Naturally, Novomatic, the giant of European gambling, have already promised to appeal the ruling. It’s worth noting that there is an Austrian precedent for the decision: in 2014, a court ordered Novomatic to repay €440k in the case of another addict’s play.

While there’s no immediate risk that courts in other European nations will start making similar rulings, such incidents can certainly catch the eye of regulatory authorities. There is a gathering trend to hold gambling companies more rigorously to account for both preventing and funding treatment for cases of problem gambling. This has come up particularly with cases of massive financial outlay by a customer, either of their own funds or stolen funds, while in the thralls of problem gambling.

Several major firms have been penalised in the UK and elsewhere just this past year for breaches of customer care and lack of due diligence with regard to source of funds and appropriate treatment of customers, including situations with high rollers. Lapses of diligence are critical matters for both low and high-rolling gamblers, but there is more incentive and profit in such lapses as the betting gets higher.

Still, for a court to actually rule that a firm is financially responsible for all losses incurred by a gambling addict is a huge step beyond that kind of regulation. But the court case does readily lend itself to a thought experiment. Imagine a nation where every gambling firm was financially responsible for any proven gambling addict’s losses, to the extent that person used the firm’s systems.

One might question whether demanding this level of harm avoidance is a fair burden to place on a firm, certainly, and whether it is commensurate with rational expectations on what’s possible. Still, just imagine how well-designed the customer care and due diligence systems would be for those corporations which managed to thrive in such a legislative environment. I’d bet they could get their problem gambler percentage down to a tiny fraction of what it is today. They’d certainly be hugely incentivised to do so.

Task to carry out: Check each of these statements against the text about gambling firms and problem gambling, answering yes if it agrees with the text or no if it does not, and quote the deciding words for each: (a) Novomatic has promised to appeal the ruling. (b) In 2014, a court ordered Novomatic to repay €640k in the case of another addict's play. (c) There is more incentive and profit in lapses of diligence as the betting gets higher.

Data below:

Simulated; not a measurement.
{"formula": "NaTlTiO3", "space_group": "C2/c", "property": "effective masses", "method": {"name": "r²SCAN without spin–orbit coupling or phonons, as the bare bands' conductivity masses, averaged over each edge's carriers at 300 K", "program": "The DFT code and BoltzTraP2 26.3.1", "known_error": "Without spin–orbit coupling, masses in compounds of Tl, Pb, Bi, Po or At can be far off, and in our tests on two lead chalcogenides were about four times the measured ones or more."}, "notes": ["A carrier's mass is the harmonic mean over directions.", "The distance to the next band is the least at one k-point, among the states within 0.1 eV of the edge.", "Spin–orbit coupling on its heavy atoms can change the masses markedly.", "Values are capped at 50 mₑ. A heavier mass is only rough, and the interpolation's noise can make it far too light.", "Coordinates of k are in the reciprocal axes of the conventional cell.", "The remaining notes are on the crystal's structure and ground state.", "In a wide-gap oxide of Ti, V, Nb, Ta, Mo or W, the gap in r²SCAN is typically 0 to 15% below the measured edge of absorption, by our tests.", "With spin–orbit coupling a gap in r²SCAN is usually too narrow, so it needn't be nearer the real one than the gap without."], "structure": {"cell": {"a": 5.847, "b": 11.033, "c": 5.493, "beta": 92.78}, "sites": [["Na", "4e", 0, 0.0759, 0.25], ["Tl", "4e", 0, 0.7609, 0.25], ["Ti", "4e", 0, 0.4481, 0.25], ["O", "4e", 0, 0.287, 0.25], ["O", "8f", 0.2139, 0.4906, 0.9979]], "relaxed_in": "r²SCAN", "starting_structure": "a calculated one, made by putting other elements into a structure from the Materials Project or the Crystallography Open Database and relaxing it with the learned potential PET-OMat"}, "values": {"electron_mass_mₑ": 0.66, "electron_masses_by_direction_mₑ": {"along b": 0.37, "at 8° from [101]": 0.98, "at 12° from [10−1]": 1.2}, "electron_density_of_states_mass_mₑ": 0.74, "effective_density_of_conduction_states_at_300_K_per_cm3": 1.6e+19, "conduction_bottom_at": "zone-boundary point k = (0, 1, 0)", "distance_to_the_next_conduction_band_eV": 0.35, "hole_mass_mₑ": 1.1, "hole_masses_by_direction_mₑ": {"at 9° from [10−1]": 0.66, "at 6° from [101]": 0.84, "along b": "over 50"}, "hole_density_of_states_mass_mₑ": 3.2, "effective_density_of_valence_states_at_300_K_per_cm3": 1.4e+20, "valence_top_at": "near k = (0.52, 0.13, −0.49)", "distance_to_the_next_valence_band_eV": 0.03}, "ground_state": {"method": "r²SCAN", "program": "dft", "energy_above_hull_meV_per_atom": 19, "magnetic_order": "none"}, "notes_on_the_results": {"notes": ["Holes, whose edge lies at a point near k = (0.52, 0.13, −0.49): 0.66 mₑ at 9° from [10−1], 0.84 at 6° from [101] and 57 along b, with a harmonic mean of 1.10. Their density-of-states mass, with all bands and valleys, is 3.17 mₑ. At the edge's own wavevector, the next band lies 0.05 eV lower. Among the states within 0.1 eV of the edge, that vertical distance falls to about 0.03 eV."]}, "run_times": {"this_property": ["r²SCAN single point with band energies, 5 runs (12 atoms, 48 k-points): from 8 s (bands at 103 k-points) to 17 s (bands at 320 k-points) on 16 vCPUs (Intel Xeon), summing to 67 s.", "r²SCAN single point with band energies (12 atoms, 48 k-points, bands at 1 k-point): 9 s on 4 vCPUs (Intel Xeon).", "BoltzTraP2, band interpolation and Boltzmann transport (12 atoms, 4 bands, 625 irreducible k-points): 7 s on 4 vCPUs (AMD EPYC).", "Together these used 19 vCPU-minutes."]}}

Written reply:
(a) Yes: "have already promised to appeal the ruling".
(b) No: "in 2014, a court ordered Novomatic to repay €440k in the case of another addict’s play".
(c) Yes: "there is more incentive and profit in such lapses as the betting gets higher".